Usability of ADSM In a Multi-User Cluster Environment
=====================================================

In various requests, the need for a better support of workstation
clusters serving many users (in contrast to many independent
workstations each serving a single user) was pointed out. A large
number of single requests may be helpful for prioritizing necessary
updates to the product; however, the overall picture of what is needed
may get lost.
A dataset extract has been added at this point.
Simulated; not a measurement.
{"series": "Wet etching by HCl, with 3 further water molecules: Si–OH, with OH or OSiH₃ on the centre", "what_changes": "the number of OSiH₃ groups on the centre", "about": "These values are gathered from the members' own records, and the series may have further members that aren't given here. A pair of members is compared in the methods that have both. The methods disagree on it if two put it in opposite orders, each by more than any stated margin, and it's otherwise too close to tell if one is within that margin. Signs are counted likewise. A percentage is null where the mean size is within the margin. Agreement between methods doesn't show that they're right.", "quantities": [{"quantity": "the free-energy barrier at 25 °C, in kJ/mol, as the largest rise from the separate reactants, their complex or an intermediate", "methods_and_checks": ["Each cluster is a free molecule, whose name gives the bond that breaks after a dash, or as atoms 1 and 2 of its SMILES, and one step's rate isn't a film's etch rate. The functionals' values are def2-TZVPD single points by PySCF 2.15.1, in SMD water unless another continuum is named, on B3LYP-D4's structures, which a learned potential proposed, and with B3LYP-D4's vibrations. Any CCSD(T) is Psi4 1.11's DLPNO, with MP2's correction to the basis limit and ωB97M-V's solvation. The separate reactants are the cluster alone, and the etchant with its waters, each at 1 mol/L but for water, which is pure. These calculations missed their check against measurements. ωB97M-V's barriers are 14 kJ/mol (18%) off on average for molecules in water, and order 50 of 53 clearly different pairs rightly, but its differences are about as far off as the measured ones are large. Against films' etch rates it's 29 kJ/mol (31%) off for Si, Ge and their compounds, and 41 (51%) too low for metals' oxides. It orders only 25 of 35 clear pairs of films rightly, and wrongly makes nitride faster than silica in dilute HF, and Ge slower than Si in H₂O₂.", "The etchant's parts start together, and the cost of bringing them together from a dilute bath is left out."], "members": [{"member": "Si(OH)₃–OH", "note": "Associative. Its zero leaves out the coming together of Cl⁻ and H₃O⁺ from a dilute bath, whose free energy is +11 kJ/mol by ωB97M-V at 1 mol/L, from three waters round each.", "ωB97M-V": 71.7, "PBE0-D3(BJ)": 78.8, "r²SCAN-D4": 80.1, "LC-ωPBE-D3(BJ)": 76.2, "CCSD(T)": 70.4, "ωB97M-V in C-PCM": 70.8}, {"member": "Si(OSiH₃)₃–OH", "note": "Direct. Its zero leaves out the coming together of Cl⁻ and H₃O⁺ from a dilute bath, whose free energy is +11 kJ/mol by ωB97M-V at 1 mol/L, from three waters round each.", "ωB97M-V": 77.1, "PBE0-D3(BJ)": 88.1, "r²SCAN-D4": 88.9, "LC-ωPBE-D3(BJ)": 79.4, "ωB97M-V in C-PCM": 76.3}], "agreement": {"margin": 4.0, "all methods": {"on_each_member's_sign": {"agree": 2, "disagree": 0}, "on_each_pair's_order": {"agree": 0, "disagree": 0, "too_close_to_tell": 1}}, "PBE0-D3(BJ) against ωB97M-V": {"on_each_member's_sign": {"agree": 2, "disagree": 0}, "on_each_pair's_order": {"agree": 1, "disagree": 0}, "mean_difference": 9.05, "mean_absolute_difference_as_percent_of_the_mean_size": 12.2, "mean_absolute_difference_in_changes_between_members_as_percent_of_their_mean_size": 72.2}, "r²SCAN-D4 against ωB97M-V": {"on_each_member's_sign": {"agree": 2, "disagree": 0}, "on_each_pair's_order": {"agree": 1, "disagree": 0}, "mean_difference": 10.1, "mean_absolute_difference_as_percent_of_the_mean_size": 13.6, "mean_absolute_difference_in_changes_between_members_as_percent_of_their_mean_size": 63.0}, "LC-ωPBE-D3(BJ) against ωB97M-V": {"on_each_member's_sign": {"agree": 2, "disagree": 0}, "on_each_pair's_order": {"agree": 0, "disagree": 0, "too_close_to_tell": 1}, "mean_difference": 3.4, "mean_absolute_difference_as_percent_of_the_mean_size": 4.6, "mean_absolute_difference_in_changes_between_members_as_percent_of_their_mean_size": 40.7}, "ωB97M-V in C-PCM against ωB97M-V": {"on_each_member's_sign": {"agree": 2, "disagree": 0}, "on_each_pair's_order": {"agree": 1, "disagree": 0}, "mean_difference": -0.85, "mean_absolute_difference_as_percent_of_the_mean_size": 1.1, "mean_absolute_difference_in_changes_between_members_as_percent_of_their_mean_size": 1.9}}}, {"quantity": "the path's highest free energy above the separate reactants at 25 °C, in kJ/mol", "methods_and_checks": ["Each cluster is a free molecule, whose name gives the bond that breaks after a dash, or as atoms 1 and 2 of its SMILES, and one step's rate isn't a film's etch rate. The functionals' values are def2-TZVPD single points by PySCF 2.15.1, in SMD water unless another continuum is named, on B3LYP-D4's structures, which a learned potential proposed, and with B3LYP-D4's vibrations. Any CCSD(T) is Psi4 1.11's DLPNO, with MP2's correction to the basis limit and ωB97M-V's solvation. The separate reactants are the cluster alone, and the etchant with its waters, each at 1 mol/L but for water, which is pure. These calculations missed their check against measurements. ωB97M-V's barriers are 14 kJ/mol (18%) off on average for molecules in water, and order 50 of 53 clearly different pairs rightly, but its differences are about as far off as the measured ones are large. Against films' etch rates it's 29 kJ/mol (31%) off for Si, Ge and their compounds, and 41 (51%) too low for metals' oxides. It orders only 25 of 35 clear pairs of films rightly, and wrongly makes nitride faster than silica in dilute HF, and Ge slower than Si in H₂O₂.", "The etchant's parts start together, and the cost of bringing them together from a dilute bath is left out."], "members": [{"member": "Si(OH)₃–OH", "ωB97M-V": 71.7, "PBE0-D3(BJ)": 78.8, "r²SCAN-D4": 80.1, "LC-ωPBE-D3(BJ)": 76.2, "CCSD(T)": 70.4, "ωB97M-V in C-PCM": 70.8}, {"member": "Si(OSiH₃)₃–OH", "ωB97M-V": 77.1, "PBE0-D3(BJ)": 88.1, "r²SCAN-D4": 88.9, "LC-ωPBE-D3(BJ)": 79.4, "ωB97M-V in C-PCM": 76.3}], "agreement": {"margin": 4.0, "all methods": {"on_each_member's_sign": {"agree": 2, "disagree": 0}, "on_each_pair's_order": {"agree": 0, "disagree": 0, "too_close_to_tell": 1}}, "PBE0-D3(BJ) against ωB97M-V": {"on_each_member's_sign": {"agree": 2, "disagree": 0}, "on_each_pair's_order": {"agree": 1, "disagree": 0}, "mean_difference": 9.05, "mean_absolute_difference_as_percent_of_the_mean_size": 12.2, "mean_absolute_difference_in_changes_between_members_as_percent_of_their_mean_size": 72.2}, "r²SCAN-D4 against ωB97M-V": {"on_each_member's_sign": {"agree": 2, "disagree": 0}, "on_each_pair's_order": {"agree": 1, "disagree": 0}, "mean_difference": 10.1, "mean_absolute_difference_as_percent_of_the_mean_size": 13.6, "mean_absolute_difference_in_changes_between_members_as_percent_of_their_mean_size": 63.0}, "LC-ωPBE-D3(BJ) against ωB97M-V": {"on_each_member's_sign": {"agree": 2, "disagree": 0}, "on_each_pair's_order": {"agree": 0, "disagree": 0, "too_close_to_tell": 1}, "mean_difference": 3.4, "mean_absolute_difference_as_percent_of_the_mean_size": 4.6, "mean_absolute_difference_in_changes_between_members_as_percent_of_their_mean_size": 40.7}, "ωB97M-V in C-PCM against ωB97M-V": {"on_each_member's_sign": {"agree": 2, "disagree": 0}, "on_each_pair's_order": {"agree": 1, "disagree": 0}, "mean_difference": -0.85, "mean_absolute_difference_as_percent_of_the_mean_size": 1.1, "mean_absolute_difference_in_changes_between_members_as_percent_of_their_mean_size": 1.9}}}, {"quantity": "the free energy of the whole reaction with the neutral reagent, between separate molecules with no explicit water at 25 °C, in kJ/mol", "methods_and_checks": ["Each cluster is a free molecule, whose name gives the bond that breaks after a dash, or as atoms 1 and 2 of its SMILES, and one step's rate isn't a film's etch rate. The functionals' values are def2-TZVPD single points by PySCF 2.15.1, in SMD water unless another continuum is named, on B3LYP-D4's structures, which a learned potential proposed, and with B3LYP-D4's vibrations. Any CCSD(T) is Psi4 1.11's DLPNO, with MP2's correction to the basis limit and ωB97M-V's solvation. The separate reactants are the cluster alone, and the etchant with its waters, each at 1 mol/L but for water, which is pure.", "Against eight measured equilibria, ωB97M-V's net reactions are 28 kJ/mol (109%) too favourable for the four in which HF replaces a borate's OH, and 6 (47%) off on average for the rest."], "members": [{"member": "Si(OH)₃–OH", "ωB97M-V": 9.7, "PBE0-D3(BJ)": 4.7, "r²SCAN-D4": 9.4, "LC-ωPBE-D3(BJ)": 8.0, "CCSD(T)": 10.3, "ωB97M-V in C-PCM": 15.2}, {"member": "Si(OSiH₃)₃–OH", "ωB97M-V": 9.4, "PBE0-D3(BJ)": 4.8, "r²SCAN-D4": 9.9, "LC-ωPBE-D3(BJ)": 7.4, "CCSD(T)": 8.7, "ωB97M-V in C-PCM": 14.8}], "agreement": {"margin": 4.0, "all methods": {"on_each_member's_sign": {"agree": 2, "disagree": 0}, "on_each_pair's_order": {"agree": 0, "disagree": 0, "too_close_to_tell": 1}}, "PBE0-D3(BJ) against ωB97M-V": {"on_each_member's_sign": {"agree": 2, "disagree": 0}, "on_each_pair's_order": {"agree": 0, "disagree": 0, "too_close_to_tell": 1}, "mean_difference": -4.8, "mean_absolute_difference_as_percent_of_the_mean_size": 50.3, "mean_absolute_difference_in_changes_between_members_as_percent_of_their_mean_size": null}, "r²SCAN-D4 against ωB97M-V": {"on_each_member's_sign": {"agree": 2, "disagree": 0}, "on_each_pair's_order": {"agree": 0, "disagree": 0, "too_close_to_tell": 1}, "mean_difference": 0.1, "mean_absolute_difference_as_percent_of_the_mean_size": 4.2, "mean_absolute_difference_in_changes_between_members_as_percent_of_their_mean_size": null}, "LC-ωPBE-D3(BJ) against ωB97M-V": {"on_each_member's_sign": {"agree": 2, "disagree": 0}, "on_each_pair's_order": {"agree": 0, "disagree": 0, "too_close_to_tell": 1}, "mean_difference": -1.85, "mean_absolute_difference_as_percent_of_the_mean_size": 19.4, "mean_absolute_difference_in_changes_between_members_as_percent_of_their_mean_size": null}, "CCSD(T) against ωB97M-V": {"on_each_member's_sign": {"agree": 2, "disagree": 0}, "on_each_pair's_order": {"agree": 0, "disagree": 0, "too_close_to_tell": 1}, "mean_difference": -0.05, "mean_absolute_difference_as_percent_of_the_mean_size": 6.8, "mean_absolute_difference_in_changes_between_members_as_percent_of_their_mean_size": null}, "ωB97M-V in C-PCM against ωB97M-V": {"on_each_member's_sign": {"agree": 2, "disagree": 0}, "on_each_pair's_order": {"agree": 0, "disagree": 0, "too_close_to_tell": 1}, "mean_difference": 5.45, "mean_absolute_difference_as_percent_of_the_mean_size": 57.1, "mean_absolute_difference_in_changes_between_members_as_percent_of_their_mean_size": null}}}]}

In this paper, I try to summarize the most important
requirements irrespective of how or when they should be implemented.

Contents:

1. Requirements for multi-user sites
2. Requirements for clusters
3. Additional requirements for AFS or DFS clusters

---
1. Requirements For Multi-User Sites
1. Requirements For Multi-User Sites
------------------------------------
In this section, the problems with using ADSM on workstations with
In this section, the problems with using ADSM on workstations with
many users are summarized. Additional problems arising only in
clusters interconnected via NFS, AFS, or DFS are postponed to later
sections.

To understand the requirements, it is important to distinguish between
different classes of ADSM users, each having different requirements:

a) Individual ADSM users

   An "individual" ADSM user is one who constitutes a "node" of his own
   with a password known to this user only. Such a node typically refers
   to the data on the user's PC or workstation. Individual users have the
   requirement to back up or archive data and retrieve which was backed
   up or archived by themselves or by any other users granting them
   explicit access rights under ADSM.

b) Workstation administrators (root users)
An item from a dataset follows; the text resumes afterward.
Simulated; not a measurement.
{"formula": "ScPdZn", "space_group": "Cmcm", "property": "surface energy and work function", "of": {"face": "(0 0 1)", "termination": "half a plane of Zn, with ScPd at 1.31 Å beneath it as cut"}, "method": {"name": "r²SCAN on a slab", "program": "dft", "known_error": "In our r²SCAN tests, work functions were 0.2 eV too low on average and up to 0.7 (37 faces of 16 crystals), and five elements' mean surface energies within 21% of measurement; compounds' are untested."}, "notes": ["The surface stress is rough: in our test on one face of a metal, it went from 0.8 to 1.9 N/m with the mesh and the thickness.", "The cut leaves half of one plane on each side, and a face that ends in a whole plane can have very different values.", "The cut breaks 15.4 Sc–Zn (2.97 to 3.14 Å), 10.3 Pd–Zn (2.66 Å), 10.3 Sc–Pd (2.81 Å), 10.3 Sc–Sc (3.47 Å), 5.1 Pd–Pd (3.15 Å) and 5.1 Zn–Zn (2.62 Å) bonds per nm², for the two new faces together.", "The slab is bare and stoichiometric. A learned potential (PET-OMat) chose its cut and starting positions, from which r²SCAN relaxed it. A reconstruction may have been missed, and no other thickness was tried."], "caution": "The crystal's structure or ground state is in some doubt; see the notes after the results.", "values": {"surface_energy_J_per_m2": 1.48, "work_function_eV": 3.97, "tensile_surface_stress_averaged_over_directions_N_per_m": 1.1, "outer_atoms_move_out_from_slab_middle_A": {"Zn": -0.22}}, "structure": {"cell": {"a": 4.286, "b": 9.104, "c": 5.243}, "sites": [["Sc", "4c", 0, 0.2929, 0.25], ["Pd", "4c", 0, 0.5961, 0.25], ["Zn", "4a", 0, 0, 0]], "relaxed_in": "r²SCAN", "starting_structure": "a calculated one from the Materials Project", "slab": {"atoms": 36, "thickness_A": 15.7, "surface_cell": {"a": 4.29, "b": 9.1, "gamma": 90.0}}}, "ground_state": {"method": "r²SCAN", "program": "dft", "energy_above_hull_meV_per_atom": 0, "magnetic_order": "none"}, "notes_on_the_results": {"notes": ["Another cut of this face gives 1.48 J/m², as the mean of its two sides.", "The remaining notes are on the crystal's structure and ground state.", "Learned potentials relaxed some other structures of this formula and put them higher, and DFT didn't calculate them, so one may still be lower."]}, "run_times": {"this_property": ["The learned potential PET-OMat, first guess at the structure, which DFT may not use (6 atoms): 8 s on 4 vCPUs (AMD EPYC).", "The learned potential PET-OMat, screening and relaxations of candidate slabs, 3 runs (at most 112 atoms): from 27 s (1 face) to 3.2 min (13 faces) on 16 vCPUs (AMD EPYC), summing to 4.1 min.", "r²SCAN relaxation in a fixed cell, 5 runs (cell with vacuum): from 19 s (18 atoms, 63 k-points, 4 steps) to 58 s (36 atoms, 36 k-points, 5 steps) on 16 vCPUs (AMD EPYC), summing to 3.0 min.", "r²SCAN single point, 10 runs: from 11 s (6 atoms, 13×13×13 k-mesh) to 56 s (36 atoms, 78 k-points, cell with vacuum) on 16 vCPUs (AMD EPYC), summing to 5.0 min.", "Together these used 3.3 vCPU-hours.", "These runs were for 5 cuts of its faces together."]}}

0.6209, 0.0446], ["As", 0.619, 0.3751, 0.0464], ["As", 0.8812, 0.1203, 0.0408], ["As", 0.6257, 0.8742, 0.0436], ["As", 0.8665, 0.625, 0.0475], ["Ga", 0.9888, 0.2408, 0.9878], ["Ga", 0.2239, 0.0281, 0.0], ["Ga", 0.0049, 0.7179, 0.0022], ["Ga", 0.2408, 0.4986, 0.0024], ["Ga", 0.4837, 0.2691, 0.0027], ["Ga", 0.7671, 0.9783, 0.9996], ["Ga", 0.5066, 0.736, 0.0038], ["Ga", 0.7039, 0.5391, 0.0084], ["Ta", 0.0587, 0.5364, 0.9303], ["O", 0.0123, 0.3932, 0.8273], ["O", 0.2838, 0.2591, 0.915], ["O", 0.1644, 0.6843, 0.5403], ["O", 0.0437, 0.7393, 0.7297], ["Ta", 0.9217, 0.9225, 0.5242], ["O", 0.7183, 0.6769, 0.8194], ["O", 0.5511, 0.4152, 0.8325], ["Si", 0.7437, 0.2289, 0.6427], ["O", 0.9624, 0.8412, 0.891], ["Si", 0.7604, 0.4898, 0.6621], ["O", 0.1727, 0.9996, 0.8751], ["Ta", 0.9707, 0.231, 0.8227], ["O", 0.6144, 0.2092, 0.802], ["O", 0.8527, 0.5815, 0.6841], ["O", 0.8815, 0.2304, 0.9434], ["O", 0.5935, 0.3987, 0.7527], ["O", 0.5916, 0.5892, 0.8826], ["O", 0.8083, 0.8065, 0.5323], ["O", 0.9021, 0.3992, 0.4563], ["Si", 0.6912, 0.7291, 0.5231], ["O", 0.1706, 0.077, 0.5726], ["Si", 0.545, 0.3309, 0.793], ["Ta", 0.1734, 0.1364, 0.9111], ["O", 0.3389, 0.1826, 0.6311], ["O", 0.9191, 0.6278, 0.5711], ["O", 0.2882, 0.0128, 0.9464], ["O", 0.4408, 0.9738, 0.5498], ["O", 0.0087, 0.0562, 0.6368], ["O", 0.635, 0.5164, 0.6841], ["O", 0.8793, 0.8298, 0.8023], ["O", 0.6797, 0.3802, 0.8985], ["O", 0.0058, 0.7188, 0.6442], ["O", 0.1428, 0.1849, 0.6885], ["O", 0.1186, 0.5778, 0.7973], ["Ta", 0.4208, 0.3578, 0.5215], ["O", 0.5626, 0.7984, 0.8492], ["O", 0.3033, 0.7189, 0.7634], ["Ta", 0.6773, 0.0924, 0.8378], ["O", 0.3197, 0.424, 0.6252], ["O", 0.0181, 0.8524, 0.5653], ["O", 0.3133, 0.5054, 0.5414], ["O", 0.8648, 0.8873, 0.6686], ["O", 0.2446, 0.3979, 0.8305], ["O", 0.9583, 0.2244, 0.765], ["O", 0.4814, 0.3491, 0.5772], ["Si", 0.5668, 0.4492, 0.8803], ["O", 0.752, 0.7508, 0.8981], ["O", 0.0978, 0.602, 0.4563], ["O", 0.3892, 0.7771, 0.6956], ["O", 0.1203, 0.843, 0.8134], ["Ta", 0.9533, 0.9193, 0.84], ["O", 0.0354, 0.0608, 0.8155], ["O", 0.456, 0.8543, 0.6143], ["O", 0.5967, 0.8005, 0.5504], ["O", 0.5168, 0.2246, 0.9501], ["O", 0.8193, 0.2234, 0.8379], ["Ta", 0.2243, 0.0038, 0.8179], ["O", 0.7825, 0.7667, 0.7321], ["O", 0.8851, 0.8855, 0.4626], ["O", 0.1428, 0.2142, 0.4627], ["O", 0.8237, 0.0056, 0.8541], ["Si", 0.4611, 0.8976, 0.8528], ["O", 0.7845, 0.2224, 0.5956], ["O", 0.1093, 0.5281, 0.5956], ["O", 0.5259, 0.022, 0.8487], ["O", 0.2498, 0.2924, 0.5378], ["O", 0.7883, 0.4481, 0.9724], ["Ta", 0.9129, 0.7377, 0.6901], ["Si", 0.8083, 0.5369, 0.5688], ["Si", 0.1252, 0.4769, 0.8342], ["O", 0.3823, 0.7332, 0.554], ["O", 0.3587, 0.9063, 0.8169], ["Si", 0.5332, 0.4624, 0.7133], ["O", 0.4005, 0.8239, 0.9734], ["O", 0.7914, 0.35, 0.6655], ["O", 0.4713, 0.197, 0.5155], ["Si", 0.2805, 0.2829, 0.803], ["O", 0.4555, 0.3714, 0.6869], ["O", 0.2456, 0.9777, 0.6528], ["Ta", 0.0884, 0.1398, 0.7377], ["O", 0.9717, 0.0338, 0.7159], ["O", 0.3571, 0.3617, 0.4601], ["O", 0.3841, 0.8683, 0.893], ["O", 0.2936, 0.0654, 0.4984], ["O", 0.1975, 0.0225, 0.7605], ["O", 0.2833, 0.1578, 0.8296], ["O", 0.6857, 0.9615, 0.7941], ["O", 0.8413, 0.8764, 0.9623], ["O", 0.6935, 0.0971, 0.9736], ["Ta", 0.1517, 0.1477, 0.5141], ["Si", 0.4009, 0.922, 0.9388], ["O", 0.6001, 0.2301, 0.6426], ["O", 0.0488, 0.0129, 0.4926], ["Ta", 0.1639, 0.121, 0.627], ["Si", 0.6595, 0.7001, 0.8645], ["Ta", 0.447, 0.301, 0.6328], ["O", 0.8462, 0.4101, 0.551], ["O", 0.1266, 0.5529, 0.8756], ["Si", 0.4304, 0.7094, 0.7371], ["O", 0.7516, 0.5241, 0.6144], ["O", 0.0207, 0.395, 0.9541], ["Si", 0.432, 0.0596, 0.51], ["Si", 0.34, 0.382, 0.9335], ["O", 0.3251, 0.6745, 0.4806], ["O", 0.1772,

   As far as system files are concerned, a workstations administrator has
   the same requirements as an individual user of ADSM. In addition to
   that, he has also requirements for operations on data that belong to
   users other than himself: he must be able to make regular backups of
   the entire user space, reload files that have been destroyed (e.g. by
   disk hardware failure) and reload single files on demand of users. The
   backups produced by the administrator should be reloadable by the user
   who owns the data but not by any other user.
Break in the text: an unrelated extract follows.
37.93], [-5.03, 2.83, 37.9], [-3.58, 5.47, 37.75], [-1.75, 5.91, 35.98], [-5.47, 4.9, 35.86], [-3.66, 5.33, 35.78], [-3.6, 2.32, 35.02], [-4.92, 2.91, 34.05], [-3.62, 5.41, 33.89], [-4.92, 6.01, 32.86], [-4.92, 2.94, 32.22], [-5.67, 4.65, 31.98], [-6.77, 2.48, 32.04], [-7.67, 3.98, 53.34], [-6.16, 0.59, 53.31], [-4.32, 1.07, 53.08], [-6.91, 5.33, 52.46], [-5.62, 4.71, 51.42], [-4.32, 1.1, 51.26], [-5.63, 1.68, 50.27], [-5.58, 4.79, 49.53], [-6.36, 0.34, 49.45], [-7.49, 4.22, 49.33], [-5.66, 4.65, 47.58], [-9.39, 3.63, 47.43], [-7.58, 4.07, 47.4], [-4.94, 5.95, 46.59], [-6.25, 0.41, 45.59], [-7.53, 4.19, 45.53], [-6.25, 3.54, 44.53], [-6.2, 0.54, 43.72], [-4.39, 0.98, 43.69], [-8.13, 6.06, 43.54], [-6.3, 0.39, 41.78], [-7.44, 4.26, 41.63], [-5.63, 4.7, 41.61], [-5.58, 1.7, 40.8], [-4.3, 1.04, 39.79], [-5.58, 4.82, 39.74], [-6.89, 5.39, 38.74], [-6.84, 2.39, 37.93], [-7.62, 4.05, 37.9], [-6.17, 0.58, 37.75], [-4.34, 1.02, 35.98], [-8.06, 0.01, 35.87], [-6.25, 0.44, 35.79], [-6.2, 3.55, 35.04], [-7.51, 4.15, 34.06], [-6.21, 0.51, 33.89], [-7.52, 1.11, 32.88], [-7.51, 4.16, 32.24], [-8.26, 5.87, 31.99], [-9.35, 3.69, 31.99]], "largest_force_eV_per_A": 0.024}, "run_times": ["structure search with the learned potential PET-MAD and D3 (266 atoms): 595 s on 16 vCPUs (AMD EPYC).", "r²SCAN+rVV10 potentials and edges of a bulk crystal in our DFT code, 2 runs (2 to 10 atoms): 5 to 6 s each on 16 vCPUs (Intel Xeon).", "HSE06 band edges of a bulk crystal in our DFT code, 2 runs (2 to 10 atoms): 11 to 27 s each on 16 vCPUs (Intel Xeon).", "r²SCAN+rVV10 relaxation of a slab in our DFT code, 3 runs (66 to 266 atoms): 82 to 738 s each on 16 vCPUs (AMD EPYC).", "r²SCAN+rVV10 single point of a slab in our DFT code, 3 runs (66 to 266 atoms): 51 to 449 s each on 16 vCPUs (AMD EPYC, Intel Xeon)."]}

c) Users who do not administer the workstations they are using

   These are users that have no individual passwords for ADSM, thus,
   either their Unix or their Kerberos validation must be used to
   identify them against ADSM ("generate" password mechanism).
   Typically, these are the average users of the workstation who are not
   concerned with its administration.  These users have only a restricted
   set of requirements: they must be able to archive data and retrieve
   them and to reload data that have been backed up by the workstation
   administrator. The ability to trigger backups themselves should be an
   option at the discretion of the administrator; in case this option is
   allowed, user-initiated backups should merge with regular backups
   (i.e. they should behave as if the administrator has made a backup, in
   particular inhibit another selective backup until the next
   modification of data).

d) ADSM administrators

   Whoever administers ADSM (the entire server or subsets thereof) needs
   the ability to control access to ADSM, to define policies, and to
   monitor and control the amount of resources for each user.  In
   addition to the facilities currently supported by ADSM, there is a
   requirement to provide space management (data migration).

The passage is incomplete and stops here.